Its 2013. What’s so wrong this idea?
The concept of a “season pass” began with L.A. Noire in the beginning of 2011. Outside of the game’s major storyline, Rockstar continuously pumped out new costumes, weapons and entire cases to work on that were self-contained and did not affect the plot. You had the option of buying each case it was released or buying the “Rockstar Pass” which assured you everything that would be released for the game. Rockstar has since taken all of the content released for download and stuffed it on a disc known as L.A. Noire: The Complete Collection in case you didn’t get the chance to check out the game the first time.
The fantastic Mortal Kombat followed suit, and it wasn’t long before Activision caught wind of this and now makes it a mainstay for Call of Duty. More than twenty games have utilized this idea, and like anything new in the world of gaming, a vast amount of bitching came with it. The usual whining and raging about content that should be on disc already, greedy publishers, rabble rabble rabble!
If you need any proof that DLC is here to stay, look no further than the vast amount of content released post-retail for New Super Mario Bros. 2 on the 3DS. Regardless of what you thought of the entire game experience, there was plenty of content on the cart itself to justify the cost. Many a gamer would be satisfied by this alone, but Nintendo has embraced a modern concept (something they have been weary to do in the past) and given us more portable Mario than we can handle. The latest release came at the end of 2012 in the form of the Impossible pack, something Mario vets including myself have been craving since the Perfect Run star in Super Mario Galaxy 2 made me cry into my pillow.
NSMB2 did not offer a season pass, but you can bet your ass I would have invested my money into it. Not only has Nintendo unleashed a healthy amount of DLC for the game, they may decide to come back to it later. This is the case with Scott Pilgrim vs. The World which, years after its release, is finally getting online cooperative gameplay. I forgot I even had the game until this week, and if a season pass had been offered for it, people who purchased it before would suddenly find themselves with a brand new way to experience a great retro game at no additional cost.

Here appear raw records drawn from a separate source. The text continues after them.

ZrMo2O8 [C2/c], holes
functional: HSE06 + spin-orbit coupling
thermopower at 300 K for a doping level of 1e+18 cm⁻³: 700 μV/K
thermopower at 300 K for a doping level of 1e+19 cm⁻³: 502 μV/K
thermopower at 300 K for a doping level of 1e+20 cm⁻³: 310 μV/K
thermopower at 300 K for a doping level of 1e+21 cm⁻³: 143 μV/K

ZnH2Se2O8 [P2_1/c, no. 14], free holes
functional: r²SCAN + spin-orbit coupling
remark: The holes are so heavy that they may hop rather than move in bands, which the calculation assumes
thermopower at 300 K for a doping level of 1e+18 cm⁻³: 762 μV/K
thermopower at 300 K for a doping level of 1e+19 cm⁻³: 564 μV/K
thermopower at 300 K for a doping level of 1e+20 cm⁻³: 367 μV/K
thermopower at 300 K for a doping level of 1e+21 cm⁻³: 178 μV/K

Pb3Zr2TiO9 [Cm]
functional: DFT-r2SCAN
remark: signs depend on the cell's orientation
piezoelectric matrix element e31 (stress-charge form): -2.26 C/m²
piezoelectric matrix element e32 (stress-charge form): -0.05 C/m²
piezoelectric matrix element e33 (stress-charge form): 5.30 C/m²
piezoelectric matrix element e35 (stress-charge form): 1.01 C/m²

MgMn5O7F [R3m, no. 160]
functional: r²SCAN+U and HSE06
remark: signs depend on the cell's orientation
piezo coefficient d15: -5.1 pC/N
piezo coefficient d22: -1.5 pC/N
piezo coefficient d31: 0.1 pC/N
piezo coefficient d33: -0.9 pC/N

While I can’t speak for every CoD release, I have to imagine if I’m hardcore about shooters that I will want as many maps as possible to break up any potential monotony. If that means dropping an extra investment on top of the money I’ve already paid to purchase the game itself, that’s my fucking decision. The ones whose pussies are bleeding over season passes are the same MacBook-toting jerkoffs who long for the days of cartridges and Game Genies. Please kill yourselves.

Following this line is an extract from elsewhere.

Computed values

At the r2SCAN meta-GGA level, the (001) surface plane of Ti₉Sn₄O₂₆ in I4₁/amd, no. 141 shows a surface energy σ of 1.21 J/m². According to r2SCAN+rVV10, SbAsTe₃ in Pnma, no. 62 has a density ρ of 6.01 g/cm³, an energy above the lowest-energy combination of other phases of 46 meV/atom and a cohesive energy (E_coh) of 2.68 eV per atom. At the r2SCAN meta-GGA level, BAsO₃ in P2₁2₁2₁, no. 19 shows a modulus of rigidity (G) of 15 GPa and a modulus of elasticity of 34 GPa. According to Meep, on r2SCAN+rVV10 with the gap of HSE06, TlLaHg₆Ti₈O₂₄ in Pm3̄, no. 200 has an efficiency η of a metalens zone (λ = 633 nm) of 78 %. At the r2SCAN+rVV10 level, RbErMgCl₆ in P312, no. 149 shows a K_0 of 19 GPa. According to r2SCAN meta-GGA, LuMn4CuBe9As10 in Cm has a total magnetic moment per atom of 0.00 μB/atom. According to r2SCAN+rVV10 with the gap of HSE06, with independent particles, LiGe₃N₄ in Aea2, no. 41 has a k_film(193 nm) of 0.90 and an index of refraction of the film at 193 nm of 2.59. According to r2SCAN meta-GGA, Na5(CN2)2(N3) in I4/mmm has a calculated electronic band gap of 3.33 eV. According to r2SCAN meta-GGA, Mg₃₀CdZnO₃₂ in P4/mmm, no. 123 has an ε_elec from r2SCAN of 3.11. At the PBEsol, an upper bound level, Bi₁₂WMo₃Te₂O₃₆ in P1, no. 1 shows a polar well depth of 10.8 meV/atom and a polarization switching barrier of 10.8 meV/atom. According to r2SCAN meta-GGA, Ba2SiAs4 in I-42d has a K_0 of 45 GPa. According to r2SCAN+rVV10, CsGeH₃ in P2₁/m, no. 11 has a modulus of rigidity (G) of 6 GPa and a modulus of elasticity of 15 GPa.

One aspect that gets lost on today’s “shittiest generation” is the enormous amount of pressure developers are under when crafting a game. Publishing houses who expect a game to sell twenty million copies want to hear nothing about not being able to meet a deadline, so when a certain chunk of said game is not going to make it to the release window, why not save it as a bonus for people who really enjoyed the experience?
An entirely different concept of a season pass is applied to games sold in episodic form. 2012 Game of the Year The Walking Dead was released in five parts across the year, but everyone who bought the season pass not only got more value out of their experience, they had the shared excitement of a new episode ready to be played on their hard drive the very minute it became available, not unlike a new episode of its TV counterpart.
Season passes are another strategy to get people interested in what can be an expansion of a game’s universe, and in the current market, they’re not going anywhere. This point was illustrated well by Cliff Bleszinski, former head of Epic Games who told Gamesbeat regarding Bioshock Infinite “I would start some sort of plan to have consistent DLC every quarter. However big or however small.”
Granted, Gears of War and Bioshock could not be any more different in terms of first person shooters, but Bleszinski has a point. Not only do you need to keep people invested in a game, developers and publishers will want to keep any money they can out of the hands of Gamestop, who readily offers trade-in incentives as soon as a game is released, thus putting the game in the hands of a consumer for a few bucks less than what the makers of the game charge…and subsequently earn nothing as a result.
It’s a deceptively simple concept: don’t like season passes? Don’t buy the goddamned things. Nobody is actually forcing you to purchase what is deemed extra by gaming companies, and when you make digital purchases, that cash is going directly to the game makers, ensuring that they have your thanks for cranking out a quality product.
Unless, of course, you paid $100 for the Collector’s Edition of Aliens: Colonial Marines.